Organizations with strong security programs have good controls in place to address each of the major domain categories under the Trust Service Principles. Each of the Trust Service Principles can be described through the controls that the company has established. Below are some ways that Managed Cloud Service providers like 2nd Watch meet the requirements for security, availability, and confidentiality while simultaneously lowering the overall risk to their business and their customers business:

Security

  • Change Management – Implement both internal and external system change management using effective ITSM tools to track, at a minimum, the change subject, descriptions, requester, urgency, change agent, service impact, change steps, evidence of testing, back-out plan, and appropriate stakeholder approvals.
  • End-User Security – Implement full-disk encryption for end-user devices, deploy centrally managed Directory Services for authorization, use multi-factor authentication, follow password/key management best-practices, use role based access controls, segregate permission using a least-user-privilege approach, and document the policies and procedures. These are all great ways towards securing environments fairly quickly.
  • Facilities – While “security of the cloud” environment fall into the responsibility of your cloud infrastructure provider, your Managed Services Provider should work to adequately protect their own, albeit not in scope, physical spaces. Door access badges, logs, and monitoring of entry/exit points are positive ways to prevent unauthorized physical entry.
  • AV Scans – Ensure that your cloud environments are built with AV scanning solutions.
  • Vulnerability Scans and Remediation – Ensure that your Managed Services Provider or third party provider is running regular vulnerability scans and performing prompt risk remediation. Independent testing of the provider’s environment will help to identify any unexpected risks so implementing an annual penetration test is important.

Availability

  • DR and Incident Escalations – Ensure that your MSP provider maintains current documented disaster recovery plans with at least annual exercises. Well thought-out plans include testing of upstream and downstream elements of the supply chain, including a plan for notifications to all stakeholders.
  • Risk Mitigation – Implement an annual formal risk assessment with a risk mitigation plan for the most likely situations.

Confidentiality

  • DLP – Implement ways and techniques to prevent data from being lost by unsuspecting employees or customers. Examples may include limiting use of external media ports to authorized devices, deprecating old cypher protocols, and blocking unsafe or malicious downloads.
  • HTTPS – Use secure protocols and connections for the safe transmission of confidential information.
  • Classification of Data – Make sure to identify elements of your cloud environment so that your Managed Service Providers or 3rd Parties can properly secure and protect those elements with a tagging strategy.
  • Emails – Use email encryption when sending any confidential information.
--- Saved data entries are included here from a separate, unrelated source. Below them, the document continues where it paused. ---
Calculated properties

- bcc W(110) / Si-terminated fluorite CoSi2(111) junction, stacking from bottom to top, 12:7 coincidence cell, strain ≤ 1.4%, close-packed rows rotated by 24° from one crystal to the next: PBEsol + Landauer transport (remark: the same calculation in r2SCAN missed its lab check on sharp joins of pure metals; an idealized interface) resistance–area product (RA) 2.13 fΩ m², average reflection probability R for electrons incident from the lower W side 65.7 %, mean electron reflection probability for incidence from the upper CoSi2 63.5 %, Landauer–Büttiker conductance per unit area 0.3027 ×10¹⁵ S/m²
- Ni-site Zn at the [1-10] symmetric tilt Σ3 (112) grain boundary in CsCl-type NiAl, one segregated atom for every 0.80 nm² of boundary: PBEsol (remark: not checked against measurements) solute segregation energy to the energetically preferred site from a substitutional site in bulk NiAl (negative if bound) -0.33 eV
- SiH2(NEt2)2 adsorbed on Si(111), with one H on each top Si atom, molecular adsorbate, areal density 0.65 nm⁻²: ωB97M-V//r²SCAN+rVV10 (remark: not checked against measurements) ΔE_ads (negative means binding) -0.67 eV
- CaRu2As2 in I4/mmm, r2SCAN structure: LAK + Boltzmann transport with a constant mean free path (remark: the same calculation in r2SCAN missed its lab check) ordinary Hall effect (OHE) coefficient in a weak a-axis magnetic field at 295 K (negative for electrons) 2.59 ×10⁻¹⁰ m³/C, ordinary part of the weak-field Hall coefficient at 295 K for H//c (RH < 0 if electron-like) -4.35 ×10⁻¹⁰ m³/C, directionally averaged low-field Hall coefficient R0 at T = 295 K 0.279 ×10⁻¹⁰ m³/C
- Rh in Fm-3m, Cu migration by the vacancy mechanism, path: the lowest for long-range travel, on Rh's site, paired with a vacancy of Rh: RPBE migration energy ΔEm 1.53 eV
- bare RuAl(110), Mg atom (bonded to 4 C, and to 2 Ru of the surface) of intact adsorbed MgCp2, coverage 1.00 per nm²: r²SCAN ΔSCF on r²SCAN+rVV10 geometries (remark: its lab check passed, but had no case like this; partly dissociated, with a bond stretched by over 18%; its calibration, in a metal, may not carry over; at best metastable, as a reacted form is lower) binding energy Eb of the magnesium 2p3/2 level with respect to the Fermi energy after calibration to one experimental line 50.24 eV
- gas-phase reaction Al(iPr-amd)I2 → Al(CH3)I2 + CH3CH(CH3)NC(CH3)NCHCH3, iPr-amd: N,N'-diisopropylacetamidinate: RPBE//PBE0-D3(BJ) (remark: the same calculation in ωB97M-V missed its lab check on main-group barriers; a bond opens before this saddle, over an unknown barrier) enthalpy barrier at 298 K for one step 257.6 kJ/mol
- NH2-covered Si-terminated C54-TiSi2(111), surface cell area 1.36 nm²: rev-vdW-DF2 (remark: the surface itself rearranges) work function of the adsorbate-covered surface at 2.9 per nm² 3.50 eV, mean net charge per adsorbate from Bader analysis, coverage 2.9 per nm² -0.75 e, work function of the adsorbate-covered surface at 5.9 per nm² 2.78 eV, mean net charge per adsorbate from Bader analysis, coverage 5.9 per nm² -0.77 e, work function of the adsorbate-covered surface at 10.3 per nm² 2.35 eV, mean net charge per adsorbate from Bader analysis, coverage 10.3 per nm² -0.77 e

Also, check with your own Legal department for proper use of your Confidentiality Statement at end of emails that are appropriate to your business.
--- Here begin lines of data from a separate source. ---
First-principles data

Formula  Symmetry  System  Method  Remark  Result  experimental value
Hf2CuGe2  C2/m  (100) surface, 8.9 Å film  TASK  -  DOS within ~0.2 eV of E_F 0.490 states/eV per atom  -
BaMgAg  I4/mmm, no. 139  -  PBEsol+D3(BJ)  -  DOS within ~0.2 eV of E_F 0.749 states/eV per atom  -
VMo3Ga2C2  P3m1  -  DFT-r2SCAN  -  DOS within ~0.2 eV of E_F 0.640 states/eV per atom  -
Nb3Ni2  I4/mmm, no. 139  (110) facet, 4.5 Å slab  DFT-PBEsol  -  DOS within ~0.2 eV of E_F 1.226 states/eV per atom  -
Ru2Ni3Al5  Cmmm, no. 65  (100) facet, 4.1 Å slab  DFT-r2SCAN  -  DOS within ~0.2 eV of E_F 0.686 states/eV per atom  -
Ti2In3  P4/m, no. 83  -  mBEEF  -  DOS within ~0.2 eV of E_F 0.602 states/eV per atom  -
TiNb  P4/mmm, no. 123  (110) facet, 7.2 Å slab  r2SCAN+SOC  -  DOS within ~0.2 eV of E_F 1.641 states/eV per atom  -
SrMgPd  -  (100) film, ≈8 Å thick, Pd → Ni substitution at the outermost Pd sites  DFT-HSE06  -  DOS within ~0.2 eV of E_F 0.349 states/eV per atom  -
NiHfAs2  P4/nmm, no. 129  -  DFT (LDA)  -  DOS within ~0.2 eV of E_F 0.482 states/eV per atom; Voigt–Reuss–Hill shear modulus 68.55 GPa; polycrystalline Young's modulus (Hill) 179.5 GPa; elastic stiffness c11 239.7 GPa; elastic stiffness c12 110.3 GPa; elastic stiffness c13 122.9 GPa  -
Mg6Ir2Ag  P-3m1, no. 164  (10-10) facet, 7.9 Å slab  DFT-r2SCAN  doubtful  DOS within ~0.2 eV of E_F 0.401 states/eV per atom  -
RhPt  -  (10-11) film, film thickness ~9 Å, {533}-oriented with respect to the parent cubic axes, Ag in place of the outermost Pt  mBEEF  -  DOS within ~0.2 eV of E_F 1.403 states/eV per atom  -
NiAu  P4/nmm, no. 129  (001) facet, 6.9 Å slab  optPBE-vdW  -  DOS within ~0.2 eV of E_F 1.111 states/eV per atom; spin polarisation in the vicinity of the Fermi level -66.03 %; maximum spin magnetic moment on a single atom 0.557 Bohr magnetons  -
Eu  P63/mmc, no. 194  -  OFR2  -  DOS within ~0.2 eV of E_F 2.314 states/eV per atom; Fermi-surface average of v_F 1.962 10⁵ m/s; spin polarisation in the vicinity of the Fermi level 48.09 %; maximum spin magnetic moment on a single atom 6.507 Bohr magnetons  Eu (phase not stated): ordered moment 5.9 μB (for Eu, 4.2 K, neutron diffraction)
YNiAl4Ge2  R-3m, no. 166  (11-20) facet, 8.1 Å slab  DFT-r2SCAN  -  DOS within ~0.2 eV of E_F 0.430 states/eV per atom  -
LaPdIn2  -  (001) film, about 11 Å thick, with Zn for the outermost In  HISS  -  DOS within ~0.2 eV of E_F 0.558 states/eV per atom  -
Pt3Ag2  I4/mmm, no. 139  (101) facet, 8.3 Å slab  GAM  -  DOS within ~0.2 eV of E_F 0.860 states/eV per atom  -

First-principles data

According to PBEsol, an atomically thin sheet of NbWSe3S (+0.8% in-plane biaxial strain) has an average nearest-neighbor distance of 2.484 Å, a thickness between the outermost atoms of 3.378 Å, a shortest S nearest-neighbour distance of 2.408 Å and a maximum first-shell S–neighbour separation r_max of 2.456 Å.
At the PBE level, Ni6InAs (space group P4/mmm) (-1.5% biaxial strain in the (001) plane, other dimensions held) shows an average nearest-neighbor distance of 2.509 Å, a shortest In nearest-neighbour distance of 2.557 Å and a maximum first-shell In–neighbour separation r_max of 2.650 Å.
At the PBEsol level, Ag2Sc2TeSe3 (space group Fmm2, no. 42) (in the Ag2In2TeSe3 lattice) shows an average nearest-neighbor distance of 2.614 Å and an average Sc-site bond length (4 nearest neighbors) of 2.628 Å.
According to PBEsol, an atomically thin sheet of Ti2Sn2S7Se (εxx = +3.2%, other strain components zero, x ∥ shortest lattice vector) has an average nearest-neighbor distance of 2.467 Å, a thickness between the outermost atoms of 2.999 Å, a shortest Ti nearest-neighbour distance of 2.369 Å and a maximum first-shell Ti–neighbour separation r_max of 2.641 Å.
At the PBEsol level, Hf2TiNb4N7 (space group Imm2, no. 44) (+3.38% [100]/[001] shear strain) shows an average nearest-neighbor distance of 2.140 Å, a shortest Hf nearest-neighbour distance of 2.142 Å and a maximum first-shell Hf–neighbour separation r_max of 2.217 Å.
According to PBEsol, MgCdTi4O8 (space group F-43m, no. 216) (in the MgNiTi4O8 lattice) has an average nearest-neighbor distance of 1.972 Å and an average Cd-site bond length (4 nearest neighbors) of 2.067 Å.
At the r2SCAN level, In2AlSb3 (space group I-4m2, no. 119) (+1% biaxial strain parallel to (001), zero out-of-plane strain) shows an average nearest-neighbor distance of 2.782 Å, a shortest Al nearest-neighbour distance of 2.726 Å and a maximum first-shell Al–neighbour separation r_max of 2.726 Å.
At the PBEsol level, LuAgNb4O12 (space group P-1, no. 2) (in the LuAgV4O12 lattice) shows an average nearest-neighbor distance of 1.862 Å and an average Nb-site bond length (5 nearest neighbors) of 1.934 Å.
According to PBE, PdAg2Cu3Sn2 (space group Pm, no. 6) (+1.5% [010]/[001] shear strain) has an average nearest-neighbor distance of 2.755 Å, a shortest Pd nearest-neighbour distance of 2.767 Å and a maximum first-shell Pd–neighbour separation r_max of 3.039 Å.
At the PBE level, Ti2ZrMoSi4 (space group Pm, no. 6) (-3% [001] uniaxial strain, lateral dimensions fixed) shows an average nearest-neighbor distance of 2.490 Å, a shortest Zr nearest-neighbour distance of 2.608 Å and a maximum first-shell Zr–neighbour separation r_max of 2.804 Å.
According to PBE, Cs2Ba2Cl3I3 (space group Pmmm, no. 47) (in the Cs2Pb2Cl3I3 lattice) has an average nearest-neighbor distance of 3.234 Å and an average Ba-site bond length (6 nearest neighbors) of 3.052 Å.
At the PBEsol level, ZrNiSi2 (space group Pmn21, no. 31) (+1% biaxial strain parallel to (001), zero out-of-plane strain) shows an average nearest-neighbor distance of 2.459 Å, a shortest Zr nearest-neighbour distance of 2.698 Å and a maximum first-shell Zr–neighbour separation r_max of 3.406 Å.
At the r2SCAN level, Ga2AlAs2Sb (space group P3m1) (+1.5% uniaxial strain along [11-20], other dimensions held) shows an average nearest-neighbor distance of 2.492 Å, a shortest Ga nearest-neighbour distance of 2.454 Å and a maximum first-shell Ga–neighbour separation r_max of 2.593 Å.
According to PBE, MgMnSe2 (space group Cm, no. 8) (in the MgMnS2 lattice) has an average nearest-neighbor distance of 2.597 Å and an average Se-site bond length (6 nearest neighbors) of 2.624 Å.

By implementing these SOC 2 controls, companies can be expected to have a solid security framework to build on. Regardless of their stage in the cloud adoption lifecycle, businesses must continue to demonstrate to their stakeholders (customers, board members, employees, shareholders) that they have a secure and compliant business. As with any successful customer-service provider relationship, the use of properly formed contracts and agreements comes into play. Without these elements in place and in constant use, it is difficult to evaluate how well a company is measuring up. This is where controls and a framework on compliance like SOC 2 plays a critical role.